Vernacular String Trio – Parlance

vernacular-string-trio

(Personal Archives, 2016)

The written word. It’s what I juggle in a seemingly unending cycle, placing nouns and adjectives and verbs and adverbs and prepositions and all kinds of parts of speech in some sort of order that conveys meaning to a reader. It’s how I get across to you, how I explain what it is you’re listening to at any given moment. I seem to like doing that. You can check my posting history if you don’t believe me.

Vernacular String Trio are also interested in conveying meaning – their name begins with “vernacular” after all, a synonym for “dialect,” but it’s also one for “parlance.” It’s as though Parlance were named with the idea in mind to introduce a listening audience to a particular niche of meaning according to Vernacular String Trio. In fact, I’d imagine there’s very little coincidence where intention and execution meet for these three musicians.

The three players – Tracy Andreotti on cello, Alex Cunningham on violin, and Josh Weinstein on bass – place their notes, like I do my words, in an order conveying meaning. The meaning is inherently linked to the virtuosic, jazz-like playing on almost constant display. As such, predetermined intention is almost useless when consuming – the dialect, the phrasing, even the slang of performative interaction is both the delivery method and the language. They are inextricably entangled.

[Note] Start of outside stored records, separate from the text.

## hexagonal SrZrNi10 [P63/mmc]
ML-r²SCAN results
Drude plasma frequency: 3.3 eV

## trigonal CaMgSc [P3m1]
ML-r²SCAN results
Drude plasma frequency: 2.8 eV

## orthorhombic ScCo2Si4 [Pnma]
ML-r²SCAN results
Drude plasma frequency: 3.0 eV

## orthorhombic WSi [Pnma]
ML-r²SCAN, from the Fermi surface results
average plasma frequency ωp: 3.1 eV

## Ti6AlGa5Ag2Au10 [P4/mmm]
ML-r²SCAN results
Drude plasma frequency: 4.0 eV

## tetragonal Ga2Pd2Ag [P4/mbm]
ML-r²SCAN results
Drude plasma frequency: 5.7 eV

## tetragonal Sr2YPt4Bi3 [P-4m2]
ML-r²SCAN+rVV10 results
Drude plasma frequency: 3.1 eV

## cubic ZrScCr8Cu2Se16 [F-43m]
ML-r²SCAN results
Drude plasma frequency: 1.0 eV

## orthorhombic Tl4CuTe8Mo3Pd2 [Pmmn]
ML-r²SCAN+rVV10 results
Drude plasma frequency: 1.8 eV

## triclinic Ag13Al2 [P-1]
ML-r²SCAN results
Drude plasma frequency: 6.7 eV

## orthorhombic ScFeC [Cmmm]
ML-r²SCAN results
Drude plasma frequency: 2.2 eV

## Ti15TaS32 [R-3m]
ML-r²SCAN results
Drude plasma frequency: 1.5 eV

## hexagonal Ni3Ag2BPt6Au3 [P-62m]
ML-r²SCAN results
Drude plasma frequency: 4.3 eV

## tetragonal LaYMgNi3Ag2Ge2 [P4/mmm]
ML-r²SCAN results
Drude plasma frequency: 4.1 eV

## tetragonal Ir2ZnGe2 [I4/mmm]
ML-r²SCAN results
Drude plasma frequency: 4.8 eV

## triclinic KTc2O6 [P-1]
ML-r²SCAN results
Drude plasma frequency: 1.5 eV

## Sr4Sc4Zn3Cu6Ge11 [P4/mmm]
ML-r²SCAN results
Drude plasma frequency: 3.3 eV

## tetragonal Hf4GaBi [I422]
ML-r²SCAN results
Drude plasma frequency: 2.9 eV

## monoclinic In3Sb2Te2 [C2/m]
ML-r²SCAN+rVV10 results
Drude plasma frequency: 3.4 eV

## Sc3Pt12Sb [P4/mmm]
ML-r²SCAN results
unscreened plasma frequency ωp from the r²SCAN functional: 2.7 eV

## orthorhombic Cu4In3Si [Pmm2]
ML-r²SCAN results
Drude plasma frequency: 6.9 eV

## tetragonal YIr2GaSi [P4/nmm]
ML-r²SCAN results
Drude plasma frequency: 4.3 eV

## monoclinic Ti2Nb3SnTeC2 [Pm]
ML-r²SCAN results
Drude plasma frequency: 3.1 eV

## CsCa2Nb2O7 [Pmc21]
ML-r²SCAN, from the Fermi surface results
average plasma frequency ωp: 2.3 eV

Where meaning exists, then, is where the intention of the players and the reception and decoding of the result by the listener intersect. Vernacular String Trio’s emphasis on experimentation and improvisation and their limitation to the string trio format provide the foundation. Once the listener situates themselves within this paradigm, the nuances of the performances can be revealed over the course of the record. Parlance draws from, as mentioned, jazz, but also classical and even electronic-based styles such as glitch and noise, although the recording and playing is entirely analog.

Once that’s made clear, it’s time to simply allow the trio to create within their particular sandbox, and for the listener, the outcomes are never short of extraordinary. Blasts of concurrent arpeggios and runs of notes overwhelm, and when all three players aren’t carving away at once with their bows, at least one of them is. As you progress through the record, the language between Andreotti, Cunningham, and Weinstein emerges, and the meaning of their playing is thick within the room where they’ve recorded. They are truly in communication with each other, and their parlance, their vernacular, their specific dialect is never more clear.

Parlance succeeds partly because of this, and partly because it’s a joy to behold. It’s easy to lose yourself in, but it’s just as easy to dissect from a technical standpoint as you’re amazed by one passage or another. The intertwining of Vernacular String Trio, as three minds in one room, becomes an elemental force of musical output, note after rapid note.